Remember to set all of the required properties of each rigid body and joint, for the current(start) position.
You can just load one limb or body part at a time if that is appropriate for speed.
Set the robot's base or body as 'static', or immobile. This 'base' will be a rigid-body in the physics engine.
Nest 1:
Set the end-effector position to the target position(and rotation), this end-effector will be a rigid-body as well.
Turn on the ikWorld physics engine.
Wait until the new joint positions stabilize(this should only take a fraction of a second).
Stop the ikWorld physics engine.
Retrieve the position information from the rigid-bodies and joints.
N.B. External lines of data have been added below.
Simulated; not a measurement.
{"formula": "CrW2Se2S4", "space_group": "R3m", "property": "lattice thermal conductivity", "of": {"temperature_K": 300}, "method": {"name": "the phonons' Boltzmann equation with three-phonon, four-phonon and isotope scattering but none by spins, and wave-like tunnelling between branches, on forces from r²SCAN+rVV10", "program": "The DFT code, phono3py 4.13 and FourPhonon 1.3, with our own scripts for the force constants", "known_error": "Our test against measurement left out runs that failed such a check."}, "notes": ["The crystal is taken as perfectly ordered, and any mixing of its elements on one kind of site, as in a solid solution, would usually lower the conductivity, and greatly if their masses differ widely.", "An element's sites are numbered in the order in which the structure lists them.", "Wavevectors q are in the reciprocal axes of the conventional cell.", "The values leave out spin–orbit coupling.", "The remaining notes are on the crystal's structure and ground state.", "r²SCAN+rVV10 can choose the wrong magnetic order, or give one to a crystal that really has none."], "caution": "Some of these results are doubtful; see the notes after them.", "values": {"conductivity_W_per_m_K": null}, "structure": {"cell": {"a": 3.199, "c": 56.987}, "sites": [["Cr", "3a", 0, 0, 0], ["W", "3a", 0, 0, 0.2213], ["W", "3a", 0, 0, 0.4454], ["Se", "3a", 0, 0, 0.3053], ["Se", "3a", 0, 0, 0.3614], ["S", "3a", 0, 0, 0.0848], ["S", "3a", 0, 0, 0.1393], ["S", "3a", 0, 0, 0.5273], ["S", "3a", 0, 0, 0.5818]], "relaxed_in": "r²SCAN+rVV10", "starting_structure": "a calculated one from the Alexandria database"}, "ground_state": {"method": "r²SCAN+rVV10", "program": "dft", "energy_above_hull_meV_per_atom": 59, "magnetic_order": "antiferromagnetic"}, "notes_on_the_results": {"notes": ["The conductivity isn't settled, since the mesh of phonons is too coarse for it.", "The solution itself came to 77.9 W/(m K), as a mean over directions. That and the figures below may be far off, and count as no values. The force constants were fitted to the forces in 40 randomly displaced supercells, without the long-range forces of Born charges, for which the crystal's gap in r²SCAN+rVV10 is too narrow.", "By direction, the solution came to 116 W/(m K) in the plane of a and b, and 2.02 along c. These values by direction aren't settled, since the mesh of phonons is too coarse for them.", "The forces are those of the antiferromagnetic state that was calculated, at 0 K. Its spins then have less symmetry than the crystal, so the fit averages the force constants over their domains, and misses the harmonic forces by 2.4%. Heat that the spins carry is left out, and so is their scattering of phonons. That scattering would lower the lattice's part, above all where the spins are disordered. In our test at 300 K, MnF₂, MnO and MnTe, and NiO and Fe₂O₃ with a U, came out at 0.7 to 1.4 times their measured conductivities, but Cr₂O₃ at 3.4 times.", "The heat capacity is 1.93 MJ/(m³ K). In displacements as large as classical thermal motion's, the cubic forces are 12% of the harmonic ones. The strongest bonds set that figure, which says little of a loosely held atom. Over all the modes, most of which carry little heat, the phonons' widths are on average 0.3% of their frequencies. Four-phonon collisions make 5% of the scattering of those that carry the heat.", "Half of the heat is carried by phonons below 99 cm⁻¹, and nine tenths below 135, in a spectrum that reaches 433 and whose widest gap runs from 199 to 290. Half is carried by free paths of over 290 nm, in modes that hold 4.9% of the heat capacity. Half is carried by phonons that are faster than 2.8 km/s, and half by those that live longer than 57 ps. These medians follow whichever modes still carry the heat, so more scattering can raise them.", "By frequency, 56% of the heat is carried below 100 cm⁻¹, and from there, in steps of 20 cm⁻¹, the shares are 15, 21 and 5%, with 3% above 160. By branch, counted from the lowest at each wavevector, the first 6 carry 7, 7, 10, 8, 13 and 14%, and the other 21 together 41%.", "These are the 8 modes with the largest shares of the heat on this mesh of 1,089 wavevectors, each with its number of equivalent wavevectors, its frequency, speed and lifetime, and their joint share: branch 8 at q = (1/11, 1/11, 1/3), ×12, 99 cm⁻¹, 4.2 km/s, 100 ps, 1.0%; branch 8 at q = (1/11, 1/11, 2/3), ×12, 99 cm⁻¹, 4.2 km/s, 99 ps, 1.0%; branch 8 at q = (1/11, 1/11, 1), ×12, 99 cm⁻¹, 4.2 km/s, 97 ps, 1.0%; branch 8 at q = (1/11, 1/11, 4/3), ×12, 99 cm⁻¹, 4.2 km/s, 96 ps, 1.0%; branch 9 at q = (1/11, 1/11, 1/3), ×12, 99 cm⁻¹, 4.1 km/s, 100 ps, 0.9%; branch 9 at q = (1/11, 1/11, 2/3), ×12, 99 cm⁻¹, 4.1 km/s, 98 ps, 0.9%; branch 9 at q = (1/11, 1/11, 1), ×12, 99 cm⁻¹, 4.1 km/s, 97 ps, 0.9%; branch 9 at q = (1/11, 1/11, 4/3), ×12, 99 cm⁻¹, 4.1 km/s, 96 ps, 0.9%. The modes nearest Γ also stand for the longer waves that the mesh misses, so their shares, and those of the lowest frequencies, depend on the mesh.", "It would be 9% higher without four-phonon scattering, 23% higher with one isotope of each element, and 32% lower by relaxation times, which treat every collision as resisting the flow. Tunnelling between modes gives under 0.5% of it. Our own correction for the longest sound waves, which phono3py's mesh samples poorly, gives 4% of the conductivity. In grains of 100 nm, whose walls scatter every phonon, it is 23.1 W/(m K), or 30% as much. Of the heat in those grains, tunnelling aside, half is carried below 99 cm⁻¹ and nine tenths below 147, and the lowest three branches carry 29%.", "By the fitted force constants, the lowest optical mode at Γ is 20 cm⁻¹, moving the atoms mostly perpendicular to c, with 40% of its kinetic energy on Se (20% on Se2 and 20% on Se1), 35% on W (35% on W1), 13% on Cr and 12% on S; and the lowest mode of the waves that double the cell, at q = (0, 0, 3/2), is 10 cm⁻¹, moving the atoms mostly perpendicular to c, with 64% of its kinetic energy on W (48% on W1 and 16% on W2), 22% on S and 10% on Se. Under 40 cm⁻¹ the fit can be off by tens of cm⁻¹, and can hide a weak instability. A mode can be low because its atoms are heavy, so these shares needn't show which atom is held most loosely.", "In its harmonic spectrum, by frozen waves, a mode at Γ or on the zone's boundary is too soft, beside the calculation's noise, to be sure of its frequency or that it's real.", "The remaining notes are on the crystal's structure and ground state.", "The crystal's relaxation began in space group P3m1 with 9 atoms in the primitive cell, and didn't keep that symmetry.", "Calculated moments can open a gap as narrow as this crystal's in one that is really a metal, as r²SCAN's do in TaSe₂, though a real gap may also be wider."]}, "run_times": {"this_property": ["Drawing of randomly displaced supercells: 2 s on 4 vCPUs (Intel Xeon).", "r²SCAN+rVV10 single point, 42 runs (spin-polarised): from 2.3 min (108 atoms, 12 k-points) to 9.9 min (180 atoms, 12 k-points) on 16 vCPUs, summing to 3.3 h.", "r²SCAN+rVV10 single point, 2 runs (180 atoms, 24 k-points, spin-polarised): 8.4 to 9.5 min each on 32 vCPUs (Intel Xeon).", "phono3py and FourPhonon, phonon Boltzmann transport with three-phonon scattering and randomly sampled four-phonon processes, after a fit of force constants to given forces (9 atoms, 1,089 three-phonon q-points): 4.4 min on 16 vCPUs (AMD EPYC).", "Together these used 64 vCPU-hours."]}}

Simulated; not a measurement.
{"formula": "InIr2Te3", "space_group": "P-3m1", "property": "relaxed structure and formation energy", "method": {"name": "r²SCAN+rVV10", "program": "our DFT code"}, "notes": ["A learned potential took the relaxation's first steps, and DFT finished it. No distortion of lower symmetry was looked for, except any that an order of spins or orbitals brings, so the crystal may be unstable against one.", "The values with spin–orbit coupling rest on a further run, with no atom moved. All the others leave it out. In our tests on six compounds, our DFT code and VASP differed by 0.01 eV per atom on average in the coupling's effect on the formation energy.", "The hull is built from a list of measured and predicted phases of these elements, in the same method. Most of those were relaxed by a learned potential and then loosely by DFT, which in a few left the potential's cell as it was.", "In our tests the cohesive energies of 22 transition metals missed by 0.4 eV per atom on average, and a compound carries its elements' errors in proportion.", "The states at the Fermi level are averaged over about 0.1 eV.", "A label such as Ir1 counts that element's sites, in the structure's order.", "The formation energy is relative to fcc In, fcc Ir and trigonal Te.", "Our list of phases has no other structure of this formula, so none was compared."], "structure": {"cell": {"a": 7.739, "c": 5.512}, "sites": [["In", "2d", "1/3", "2/3", 0.2866], ["Ir", "1a", 0, 0, 0], ["Ir", "3e", 0.5, 0, 0], ["Te", "6i", 0.1706, 0.8294, 0.7465]], "relaxed_in": "r²SCAN+rVV10", "before_relaxation": {"source": "a calculated one from the Alexandria database", "space_group": "P-3m1", "cell": {"a": 7.834, "c": 5.597}, "sites": [["In", "2d", "1/3", "2/3", 0.286], ["Ir", "1a", 0, 0, 0], ["Ir", "3e", 0.5, 0, 0], ["Te", "6i", 0.1703, 0.8297, 0.7503]]}}, "values": {"formation_energy_eV_per_atom": -0.232, "energy_above_hull_meV_per_atom": 112, "cohesive_energy_eV_per_atom": 4.46, "band_gap_eV": 0.0, "states_at_fermi_level_per_eV_per_atom": 0.58, "unenhanced_sommerfeld_coefficient_mJ_per_K2_per_mol_of_atoms": 1.37, "density_g_per_cm3": 10.25, "volume_Å3_per_atom": 23.82, "magnetic_order": "none", "formation_energy_with_spin_orbit_eV_per_atom": -0.22, "band_gap_with_spin_orbit_eV": 0.0, "states_at_fermi_level_with_spin_orbit_per_eV_per_atom": 0.63, "dimensions_of_bonding": 3, "is_polar": false, "nearest_neighbours_Å": {"Ir–Te": 2.61, "In–Ir": 2.74}, "neighbours": {"In": "3 Ir at 2.74 Å and 3 Te at 3.34 Å [3 more Te at 3.69 Å]", "Ir1": "6 Te at 2.68 Å [IrTe₆ octahedron, angles 85 to 95°]", "Ir2": "4 Te at 2.61 Å and 2 In at 2.74 Å", "Te": "3 Ir (2 at 2.61 and 1 at 2.68 Å) and 1 In at 3.34 Å"}, "shortest_distances_of_other_pairs_Å": {"Ir–Ir": 3.87}, "lowest_mixture_of_other_formulas": [{"formula": "InIr3Te5", "space_group": "P2/m", "share_of_atoms": 0.889, "formation_energy_eV_per_atom": -0.354, "structure_is_by_analogy": true}, {"formula": "Ir3In5", "space_group": "I4/m", "share_of_atoms": 0.099, "formation_energy_eV_per_atom": -0.247, "structure_is_from": "our own calculations"}, {"formula": "InTe", "space_group": "R3m", "share_of_atoms": 0.012, "formation_energy_eV_per_atom": -0.439, "structure_is_by_analogy": true}], "energy_above_that_mixture_meV_per_atom": 112}, "notes_on_the_results": {"notes": ["Through its 3 Te, In shares edges with 3 Ir, and corners with 3 Ir. Through its 6 Te, Ir1 shares edges with 6 Ir, and corners with 6 In. Through its 4 Te, Ir2 shares edges with 2 In and 2 Ir, and corners with 4 Ir (Ir–Te–Ir 96°).", "No lower state came from starting with parallel or opposed spins."], "on_the_method": {"known_error": "On compounds with a large volume per atom in our tests, it missed measured formation enthalpies by 0.06 eV per atom and volumes by 1.7% on average. Its competing phases and elements may have used any of our builds. Put on one zero, their energies agreed within 0.13 meV per atom in nine of ten, but about one magnetic run in fifty ended in another state."}}, "run_times": {"relaxation_and_ground_state": ["The learned potential PET-MAD, first guess at the structure, which DFT may not use (12 atoms): 18 s on 4 vCPUs (AMD EPYC).", "Our DFT code, r²SCAN+rVV10 single point, 2 runs (12 atoms): 17 s (144 k-points, light settings) and 23 s (36 k-points, spin-polarised) on 4 vCPUs (Intel Xeon).", "Our DFT code, r²SCAN+rVV10 single point, 8 runs (spin-polarised, light settings): from 11 s to 23 s (both of those: 12 atoms, 144 k-points) on 16 vCPUs (Intel Xeon), summing to 2.3 min.", "Our DFT code, r²SCAN+rVV10 relaxation, 2 runs (12 atoms): 20 s (175 k-points, 7 steps) and 21 s (432 k-points, 4 steps) on 16 vCPUs (Intel Xeon).", "Our DFT code, r²SCAN+rVV10 single point with band energies (12 atoms, 175 k-points, bands at 118 k-points): 21 s on 16 vCPUs (Intel Xeon).", "Our DFT code, r²SCAN+rVV10 single point with density of states (12 atoms, 72 k-points, 576-point k-mesh for the density of states): 12 s on 16 vCPUs (Intel Xeon).", "Our DFT code, r²SCAN+rVV10+SOC single point with density of states (12 atoms, 72 k-points, 576-point k-mesh for the density of states): 44 s on 16 vCPUs (Intel Xeon).", "Together these used 72 vCPU-minutes."]}}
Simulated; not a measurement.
{"formula": "Am2Ti2O5S2", "space_group": "I4/mmm", "property": "magnetic ground state among collinear orders", "method": {"name": "r²SCAN", "program": "dft", "known_error": "On compounds of Ce, Yb and the actinides in our tests, it told rightly whether a magnet has a net moment or is an antiferromagnet in 29 of 41, and gave moments to 30 of 43 that have no magnetic order."}, "notes": ["The moments are spins alone, and a site's is that within a sphere whose radius is about 0.4 of its atom's shortest bond.", "The values with spin–orbit coupling rest on a further run, with no atom moved and the spins started along c. All the others leave it out.", "The polarisation is averaged over about 0.1 eV.", "Nearly all the compounds of Am from which the hull is built are copies of like elements' compounds, so a missing competing phase is likelier than usual.", "A partly filled 5f shell has several states in r²SCAN, and a calculation can end in one that is up to 0.1 eV per atom above the lowest, with another gap and another ranking of the magnetic orders. In our tests against measurement, r²SCAN bound trivalent americium too weakly, by about 0.8 eV for each Am atom, and tetravalent by 0.4. So it can make americium divalent where it really isn't.", "The moments on americium are the spins alone, without the orbital moment. In trivalent americium, the usual kind, the orbital moment cancels the spin, so americium may really have no moment.", "Without a U, r²SCAN can turn an insulating oxide or halide with moments into a metal.", "r²SCAN can give a metal moments that are too large, or that the real one lacks, and can choose the wrong order."], "caution": "Some of these results are doubtful; see the notes after them.", "structure": {"cell": {"a": 3.826, "c": 23.062}, "sites": [["Am", "4e", 0, 0, 0.3343], ["Ti", "4e", 0, 0, 0.0779], ["O", "2a", 0, 0, 0], ["O", "8g", 0, 0.5, 0.097], ["S", "4e", 0, 0, 0.2037]], "relaxed_in": "r²SCAN", "starting_structure": "a calculated one, made by putting other elements into a structure from the Materials Project or the Crystallography Open Database, with its cell estimated from like compounds, by learned potentials and a fit to DFT's volumes"}, "values": {"magnetic_order": "ferromagnetic", "kind_of_order_is_decided_in_this_method": false, "net_moment_μB_per_formula_unit": 12.0, "magnetisation_T": 0.83, "site_moments_μB": {"Am": 5.56, "S": -0.09}, "spin_polarisation_at_fermi_level_percent": 100, "whole_band_gap_of_the_insulating_spin_eV": 1.41, "with_spin_orbit": {"sizes_of_spin_moments_μB": {"Am": 5.36}, "net_spin_moment_μB_per_formula_unit": 11.68}, "without_it_on_the_same_k_points": {"sizes_of_spin_moments_μB": {"Am": 5.56}, "net_spin_moment_μB_per_formula_unit": 12.0}, "list_of_orders": [{"order": "parallel spins", "energy_meV_per_magnetic_atom": 0}, {"order": "spins opposed in none of the Am–Am pairs at 3.83 Å, none at 4.74 Å, none at 5.41 Å and all at 7.64 Å", "energy_meV_per_magnetic_atom": 0.1}, {"order": "spins opposed in none of the Am–Am pairs at 3.83 Å, all at 4.74 Å, none at 5.41 Å and all at 7.64 Å", "energy_meV_per_magnetic_atom": 12.7}, {"order": "spins opposed in none of the Am–Am pairs at 3.83 Å, all at 4.74 Å, none at 5.41 Å and none at 7.64 Å", "energy_meV_per_magnetic_atom": 12.7}, {"order": "spins opposed in half of the Am–Am pairs at 3.83 Å, half at 4.74 Å, all at 5.41 Å and all at 7.64 Å", "energy_meV_per_magnetic_atom": 60}]}, "ground_state": {"method": "r²SCAN", "program": "dft", "energy_above_hull_meV_per_atom": 0}, "notes_on_the_results": {"notes": ["By their coarse meshes of k-points, the list's energies can be several meV off.", "One compound that might be among its lowest competing phases, Am₁₀OS₁₄ (structure by analogy, space group I4_1/acd, with 100 atoms in its primitive cell), went uncalculated, so the energy above the hull may be too low.", "The magnetic order is undecided, since the lowest states are too close to rank with confidence. One of them has opposed spins and no net moment, and the values are for another. The pairs that S bridges at over 140° are Am–S–Am at 5.41 Å (144°).", "This is the lowest state found from 12 collinear starts. The list's distances and energies, per Am, are from rougher runs with fewer k-points, on the structure relaxed from parallel spins. With the full k-points, and relaxed only where that promised a gain, the best other state lies within 0.1 meV per Am of it. The list leaves out further states, from +36 up.", "It is a half-metal, with its gap in the minority spin. r²SCAN puts the filled 5f levels of americium too high and the empty ones too low, which can close a gap, and then makes its magnetic order and spin polarisation unreliable.", "Spin–orbit coupling takes the ground state's density of states at the Fermi level from 0.06 to 0.08 per eV per atom."]}}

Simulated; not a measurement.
{"formula": "SrIn3", "space_group": "Cmcm", "property": "optical response and colour of a metal", "method": {"name": "r²SCAN", "program": "dft", "known_error": "In our tests on 21 metals, its reflectance near 633 nm missed the measured one by 4 percentage points in the median, but by 19 to 28 in copper, TiN and AuAl₂, and in an earlier test by 38 in VN."}, "notes": ["The spectrum is that of independent particles, without local fields or spin–orbit coupling. The free electrons' damping isn't calculated, but taken as 0.1 eV. The transitions between bands are smeared by 0.1 eV, and their lifetimes, which would smooth peaks and dips, are left out.", "A reflectance is a flat surface's at normal incidence, and the colour is that of its mirror reflection in daylight. They and ε are means over polarisations. The film is free-standing and has that mean ε, and the sunlight is AM1.5G. The sphere is far smaller than the wavelength, and a value for a range is a mean over photon energy. The dip is the lowest clear local minimum from 390 to 750 nm, and its place is only rough.", "The lowest plasmon is taken as the first energy at which ε₁ rises through zero with an ε₂ under 2, or under 5 if that zero is sharp. The strongest peak of energy loss can lie far higher. Over 8 eV ε₁ often grazes zero, so the plasmon can be many eV wide, and another zero could have counted. Its energy hasn't been tested against measurement."], "caution": "The crystal's structure or ground state is in some doubt; see the notes after the results.", "values": {"unscreened_plasma_energy_of_free_electrons_eV": 4.89, "least_unscreened_plasma_energy_over_polarisations_eV": 1.78, "polarisation_of_plasmon_and_onset": "along c", "lowest_plasmon_eV": 10.82, "interband_onset_eV": null, "reflectance_percent": {"450 nm": 63, "550 nm": 69, "633 nm": 70, "650 nm": 70}, "permittivity_at_633_nm": {"ε1": -12, "ε2": 23}, "dip_in_reflectance": {"wavelength_nm": 460, "reflectance_percent": 63}, "interband_ε2": {"0.5 eV": 67, "0.75 eV": 47, "1 eV": 47, "1.25 eV": 40, "1.5 eV": 30, "2 eV": 22, "3 eV": 13, "5 eV": 3.2}, "plasmonic_quality_−ε1/ε2_at_633_nm": 0.55, "colour_CIELAB": {"L*": 86, "a*": 0, "b*": 4, "C*": 4}, "sunlight_absorbed_by_an_opaque_piece_percent": 31, "daylight_through_a_10_nm_film_percent": 22, "width_of_hyperbolic_range_eV": 0.0, "absorption_of_a_small_sphere_in_water_um2_per_um3": {"400 to 700 nm": 12, "700 to 1350 nm": 3.2}, "mean_interband_ε2_from_800_to_2500_nm": 44}, "structure": {"cell": {"a": 6.587, "b": 13.765, "c": 5.079}, "sites": [["Sr", "4c", 0, 0.1982, 0.25], ["In", "4c", 0, 0.6242, 0.25], ["In", "8g", 0.2363, 0.9331, 0.25]], "relaxed_in": "r²SCAN", "starting_structure": "a calculated one from the Alexandria database"}, "ground_state": {"method": "r²SCAN", "program": "dft", "energy_above_hull_meV_per_atom": 37, "magnetic_order": "none"}, "notes_on_the_results": {"notes": ["The free electrons' plasma energy is 4.89 eV (5.3 along a, 1.8 along b and 6.4 along c). The plasmon is given for light polarised along c, where the crystal conducts best. With the transitions between bands, the lowest plasmon lies at 10.82 eV, where that polarisation's ε₁ rises through zero and ε₂, with the free electrons' part, is 0.24.", "For light polarised along c, the ε₂ of the transitions between bands is already over 1 at 0.3 eV, the lowest energy that is looked at, so no onset is given. A clear window, in which it stays under 1 just above the plasmon, is looked for only where the plasmon lies under 5 eV.", "At 633 nm, by axis, ε is −17 + 23i along a, 3.7 + 28i along b and −24 + 17i along c. Depending on the polarisation, it reflects 72% along a, 57% along b and 81% along c, a contrast of 23 points by the unrounded values.", "The absorption of a small sphere of it in water has no strong, clear peak between 0.5 and 5 eV, but rises to 155 μm² per μm³ by 5 eV. The sphere's plasmon needs ε₁ near −3.5 and a small ε₂.", "From 0.3 eV, the lowest energy that is looked at, to 2.05 eV, ε₁ is negative for one polarisation and positive for another, and that is the widest of several such stretches. But to count as hyperbolic it has to be larger in size than ε₂ in both, and no such range is 0.05 eV wide. Within that stretch it comes nearest at 0.88 eV, where ε is −8.0 + 59i along a, 21 + 31i along b and −59 + 58i along c.", "The remaining notes are on the crystal's structure and ground state.", "Only estimates put some other structures of this formula higher, so one may still be lower. They rest partly on a stored DFT result in the DFT code's r²SCAN+rVV10, shifted by a fit to the scale of the DFT code's r²SCAN, and partly on structures that a learned potential relaxed, and DFT didn't."]}, "run_times": {"this_property": ["r²SCAN single point with independent-particle optics (8 atoms, 280 k-points, 140-point k-mesh for the optics, 123 bands, k·p interpolation between the k-points): 2.4 min on 4 vCPUs (Intel Xeon)."]}}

The method above may not be as stable as the method below. Because you are moving the end-effector in such an abrupt fashion, the physics engine may fail, or you may get joint settings
that are not appropriate given the initial joint settings. It's fast where it works if you want to test it though. A more robust algorithm will perform
the following:
Algorithm 1:
Run Init.
Interpolate intermediate positions between the initial end-effector position and the final target end-effector position.
Repeat Nest1, for each intermediate end-effector position. Store the results from each intermediate position.
This will result in a sequence of intermediate target orientations of the rigid bodies and joints as you gather the results.
I use the c# jitter physics engine. C++ coders seem to like bullet physics. I'll post some further info here soon.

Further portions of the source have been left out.